Seminar: Carceral Time and the Restructuring of Black Life
Seminar with Nicole R. Fleetwood, inaugural James Weldon Johnson Professor of Media, Culture, and Communication at New York University.
Contemporary black diasporic art and the American carceral system are two focal points of Fleetwood’s research. In the seminar, she explores the multiple temporalities that impact the lives of incarcerated people and their loved ones. Carceral time is a broad framework that encompasses sentencing guidelines, the disparate temporalities that separate incarcerated and nonincarcerated people, the afterlife of imprisonment (such as parole and e-incarceration), and the long duration of racialized captivity and erasure in settler nation states. The seminar will focus specifically on how carceral time restructures Black intimacy and quotidian life.
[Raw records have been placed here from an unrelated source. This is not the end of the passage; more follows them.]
DFT results

| crystal | space group | system | method | result |
|---|---|---|---|---|
| Mn1 Ru3 Ti2 | P4/mmm, tetragonal | - | PET-OMat-S (machine-learned potential) | modulus of rigidity (Hill average) 91.10 GPa; Young's modulus (Voigt–Reuss–Hill average) 236.0 GPa; c11 319.2 GPa; c12 135.7 GPa; c13 124.5 GPa; c33 319.8 GPa |
| Al1 B2 Lu1 O6 | R-3, rhombohedral | - | SevenNet-0 (machine-learned potential) | modulus of rigidity (Hill average) 85.00 GPa; Young's modulus (Voigt–Reuss–Hill average) 217.7 GPa; c11 351.8 GPa; c12 120.0 GPa; c13 93.60 GPa; c33 217.2 GPa |
| CuCdAlSe3 | Cm | - | SevenNet-l3i5 (machine-learned potential) | modulus of rigidity (Hill average) 18.98 GPa; Young's modulus (Voigt–Reuss–Hill average) 51.19 GPa; Poisson's ratio (Hill) 0.348; longitudinal wave velocity of the polycrystalline aggregate 4.059 km/s; transverse acoustic velocity v_T in polycrystalline form 1.958 km/s; elastic Debye temperature θ_D 225.3 K |
| Ga1 Ge1 V4 | P4/mmm, tetragonal | - | PET-MAD-S 1.6 (machine-learned potential) | modulus of rigidity (Hill average) 69.78 GPa; Young's modulus (Voigt–Reuss–Hill average) 183.3 GPa; c11 214.9 GPa; c12 157.1 GPa; c13 115.5 GPa; c33 267.4 GPa |
| Gd2 Ni1 Zn3 | Pmm2, orthorhombic | - | MACE-MPA-0 (machine-learned potential) | modulus of rigidity (Hill average) 22.45 GPa; Young's modulus (Voigt–Reuss–Hill average) 59.98 GPa; Poisson's ratio (Hill) 0.336; longitudinal wave velocity of the polycrystalline aggregate 3.419 km/s; transverse acoustic velocity v_T in polycrystalline form 1.700 km/s; elastic Debye temperature θ_D 208.3 K |
| Fe3 Hf4 Rh1 | Pmmm, orthorhombic | - | SevenNet-l3i5 (machine-learned potential) | modulus of rigidity (Hill average) 35.68 GPa; Young's modulus (Voigt–Reuss–Hill average) 100.3 GPa; Poisson's ratio (Hill) 0.406; longitudinal wave velocity of the polycrystalline aggregate 4.212 km/s; transverse acoustic velocity v_T in polycrystalline form 1.673 km/s; elastic Debye temperature θ_D 223.8 K |
| Mg5 S1 Se1 Te3 | R3m, rhombohedral | - | PET-MAD-S 1.6 (machine-learned potential) | modulus of rigidity (Hill average) 15.26 GPa; Young's modulus (Voigt–Reuss–Hill average) 40.70 GPa; c11 64.84 GPa; c12 28.80 GPa; c13 26.49 GPa; c33 73.14 GPa |
| Co2 La6 Pd1 | P-31c, trigonal | - | MACE-MPA-0 (machine-learned potential) | modulus of rigidity (Hill average) 8.53 GPa; Young's modulus (Voigt–Reuss–Hill average) 22.98 GPa; maximum zone-centre vibrational frequency of the computational cell 141.3 cm^-1; energy per atom referenced to the P-31m-ordered phase with 67% unlike pairs -2.898 meV/atom; Poisson's ratio (Hill) 0.348; longitudinal wave velocity of the polycrystalline aggregate 2.493 km/s |
| Al1 Fe1 Mn2 Ta2 | Cmcm, orthorhombic | - | PET-OMat-S (machine-learned potential) | modulus of rigidity (Hill average) 80.04 GPa; Young's modulus (Voigt–Reuss–Hill average) 209.7 GPa; Poisson's ratio (Hill) 0.310; longitudinal wave velocity of the polycrystalline aggregate 5.083 km/s; transverse acoustic velocity v_T in polycrystalline form 2.666 km/s; elastic Debye temperature θ_D 371.6 K |
| Co2 Cr1 Mn5 Mo4 | C2/m, monoclinic | - | SevenNet-l3i5 (machine-learned potential) | modulus of rigidity (Hill average) 74.22 GPa; Young's modulus (Voigt–Reuss–Hill average) 195.3 GPa; Poisson's ratio (Hill) 0.316; longitudinal wave velocity of the polycrystalline aggregate 5.476 km/s; transverse acoustic velocity v_T in polycrystalline form 2.842 km/s; elastic Debye temperature θ_D 408.4 K |
| Ag1 Al5 Co4 | P4/mmm, tetragonal | - | MACE-MPA-0 (machine-learned potential) | modulus of rigidity (Hill average) 76.61 GPa; Young's modulus (Voigt–Reuss–Hill average) 198.5 GPa; c11 272.6 GPa; c12 110.1 GPa; c13 127.8 GPa; c33 193.2 GPa |
| K1 N2 V1 | Fd-3m, cubic | - | r2SCAN | modulus of rigidity (Hill average) 35.63 GPa; Young's modulus (Voigt–Reuss–Hill average) 96.76 GPa; c11 140.2 GPa; c12 100.0 GPa; c44 52.28 GPa |
| Cu2 Ga1 Mn1 | Fm-3m, cubic | input structure in space group I4/mmm | MACE-MPA-0 (machine-learned potential) | modulus of rigidity (Hill average) 33.84 GPa; Young's modulus (Voigt–Reuss–Hill average) 92.30 GPa; c11 123.8 GPa; c12 107.7 GPa; c44 78.41 GPa; total-energy difference E − E_Fm-3m 0.00 meV/atom |
| Cs2MgPb | Cmcm | - | MACE-MPA-0 (machine-learned potential) | modulus of rigidity (Hill average) 6.59 GPa; Young's modulus (Voigt–Reuss–Hill average) 16.66 GPa; Poisson's ratio (Hill) 0.263; longitudinal wave velocity of the polycrystalline aggregate 2.217 km/s; transverse acoustic velocity v_T in polycrystalline form 1.257 km/s; elastic Debye temperature θ_D 113.3 K |
| CrPtPd6 | P4/mmm | - | PET-OMat-S (machine-learned potential) | modulus of rigidity (Hill average) 60.40 GPa; Young's modulus (Voigt–Reuss–Hill average) 151.7 GPa; c11 187.1 GPa; c12 35.90 GPa; c13 79.94 GPa; c33 170.4 GPa |
| Ga4 Ge1 Sb2 Se1 | I-42m, tetragonal | - | PBEsol | modulus of rigidity (Hill average) 30.57 GPa; Young's modulus (Voigt–Reuss–Hill average) 76.97 GPa; c11 81.42 GPa; c12 39.92 GPa; c13 38.55 GPa; c33 82.36 GPa |
| VFe6Ni7 | P4/mmm | - | PET-OMat-S (machine-learned potential) | modulus of rigidity (Hill average) 83.46 GPa; Young's modulus (Voigt–Reuss–Hill average) 215.7 GPa; c11 324.1 GPa; c12 34.53 GPa; c13 141.3 GPa; c33 285.9 GPa |
| Co6 Fe1 W1 | I4/mmm, tetragonal | constrained to the WFeIr6 lattice | MACE-MPA-0 (machine-learned potential) | modulus of rigidity (Hill average) 52.74 GPa; Young's modulus (Voigt–Reuss–Hill average) 125.6 GPa; Poisson's ratio (Hill) 0.191; longitudinal wave velocity of the polycrystalline aggregate 4.032 km/s; transverse acoustic velocity v_T in polycrystalline form 2.492 km/s; elastic Debye temperature θ_D 335.6 K |
| Hg2 Pd1 Ta1 | P4/mmm, tetragonal | - | PET-OMat-S (machine-learned potential) | modulus of rigidity (Hill average) 32.27 GPa; Young's modulus (Voigt–Reuss–Hill average) 89.27 GPa; c11 151.0 GPa; c12 122.7 GPa; c13 114.4 GPa; c33 142.7 GPa |
| Ti5Al2CN2 | R-3m | - | MACE-MPA-0 (machine-learned potential) | modulus of rigidity (Hill average) 113.8 GPa; Young's modulus (Voigt–Reuss–Hill average) 277.0 GPa; c11 318.0 GPa; c12 89.71 GPa; c13 92.13 GPa; c33 283.0 GPa |
| Fe3Co4Ni5 | P4/mmm | - | MACE-MPA-0 (machine-learned potential) | modulus of rigidity (Hill average) 82.68 GPa; Young's modulus (Voigt–Reuss–Hill average) 215.8 GPa; c11 241.1 GPa; c12 159.5 GPa; c13 149.4 GPa; c33 263.4 GPa |
| MoMnCo6 | P-6m2 | - | MACE-MPA-0 (machine-learned potential) | modulus of rigidity (Hill average) 99.66 GPa; Young's modulus (Voigt–Reuss–Hill average) 252.5 GPa; c11 324.2 GPa; c12 117.4 GPa; c13 94.09 GPa; c33 365.2 GPa |
| C3H5NTe2 | P-1, triclinic | - | rVV10 | modulus of rigidity (Hill average) 4.62 GPa; Young's modulus (Voigt–Reuss–Hill average) 12.23 GPa; Poisson's ratio (Hill) 0.324 |
| Ge2 Ni1 Ru1 Sr1 | I-4m2, tetragonal | - | PET-OMat-S (machine-learned potential) | modulus of rigidity (Hill average) 46.15 GPa; Young's modulus (Voigt–Reuss–Hill average) 115.2 GPa; c11 153.8 GPa; c12 58.33 GPa; c13 55.12 GPa; c33 80.65 GPa |
| As1 Mg1 Sb1 Si1 | I2_12_12_1, orthorhombic | - | PET-MAD-S 1.6 (machine-learned potential) | modulus of rigidity (Hill average) 26.17 GPa; Young's modulus (Voigt–Reuss–Hill average) 67.29 GPa; Poisson's ratio (Hill) 0.286; longitudinal wave velocity of the polycrystalline aggregate 4.745 km/s; transverse acoustic velocity v_T in polycrystalline form 2.598 km/s; elastic Debye temperature θ_D 288.6 K |
| Br4 Cs2 I2 V1 | I4/mmm, tetragonal | - | SevenNet-l3i5 (machine-learned potential) | modulus of rigidity (Hill average) 2.94 GPa; Young's modulus (Voigt–Reuss–Hill average) 7.70 GPa; c11 11.26 GPa; c12 4.27 GPa; c13 5.10 GPa; c33 9.14 GPa |
| Rb5AgO2Te | P4/mmm | - | MACE-MPA-0 (machine-learned potential) | modulus of rigidity (Hill average) 8.79 GPa; Young's modulus (Voigt–Reuss–Hill average) 22.98 GPa; c11 34.37 GPa; c12 8.56 GPa; c13 12.73 GPa; c33 44.24 GPa |
| Co6 Cu1 Pd1 | Pmm2, orthorhombic | - | PET-OMat-S (machine-learned potential) | modulus of rigidity (Hill average) 75.97 GPa; Young's modulus (Voigt–Reuss–Hill average) 199.3 GPa; Poisson's ratio (Hill) 0.312; longitudinal wave velocity of the polycrystalline aggregate 5.447 km/s; transverse acoustic velocity v_T in polycrystalline form 2.848 km/s; elastic Debye temperature θ_D 419.0 K |
| Pt1 Zr3 | Cmcm, orthorhombic | - | PET-OMat-S (machine-learned potential) | modulus of rigidity (Hill average) 33.06 GPa; Young's modulus (Voigt–Reuss–Hill average) 90.44 GPa; Poisson's ratio (Hill) 0.368; longitudinal wave velocity of the polycrystalline aggregate 4.167 km/s; transverse acoustic velocity v_T in polycrystalline form 1.906 km/s; elastic Debye temperature θ_D 230.4 K |
| Ca2 Ge1 Zn1 | Fm-3m, cubic | - | PET-OMat-S (machine-learned potential) | modulus of rigidity (Hill average) 29.85 GPa; Young's modulus (Voigt–Reuss–Hill average) 70.60 GPa; c11 71.37 GPa; c12 19.91 GPa; c44 32.97 GPa; Poisson's ratio (Hill) 0.182 |
| ordered Pt2Ge0.5Si0.5 | P4/mmm, tetragonal | - | PET-OMat-S (machine-learned potential) | modulus of rigidity (Hill average) 56.26 GPa; Young's modulus (Voigt–Reuss–Hill average) 153.0 GPa; c11 253.9 GPa; c12 193.1 GPa; c13 136.9 GPa; c33 219.3 GPa |
| Al5 Ni1 Ru4 | C2/m, monoclinic | - | SevenNet-l3i5 (machine-learned potential) | modulus of rigidity (Hill average) 67.98 GPa; Young's modulus (Voigt–Reuss–Hill average) 184.1 GPa; Poisson's ratio (Hill) 0.354; longitudinal wave velocity of the polycrystalline aggregate 6.345 km/s; transverse acoustic velocity v_T in polycrystalline form 3.014 km/s; elastic Debye temperature θ_D 426.4 K |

Nicole R. Fleetwood is the inaugural James Weldon Johnson Professor of Media, Culture, and Communication at NYU, and the author of a number of books: Troubling Vision: Performance, Visuality, and Blackness (2011); On Racial Icons: Blackness and the Public Imagination (2015) and the price winning Marking Time: Art in the Age of Mass Incarceration (2020). In connection with the latter book, she also curated an exhibition on the same topic at MoMA PS1, New York.
This seminar is held in collaboration with Critical Border Studies at Stockholm University.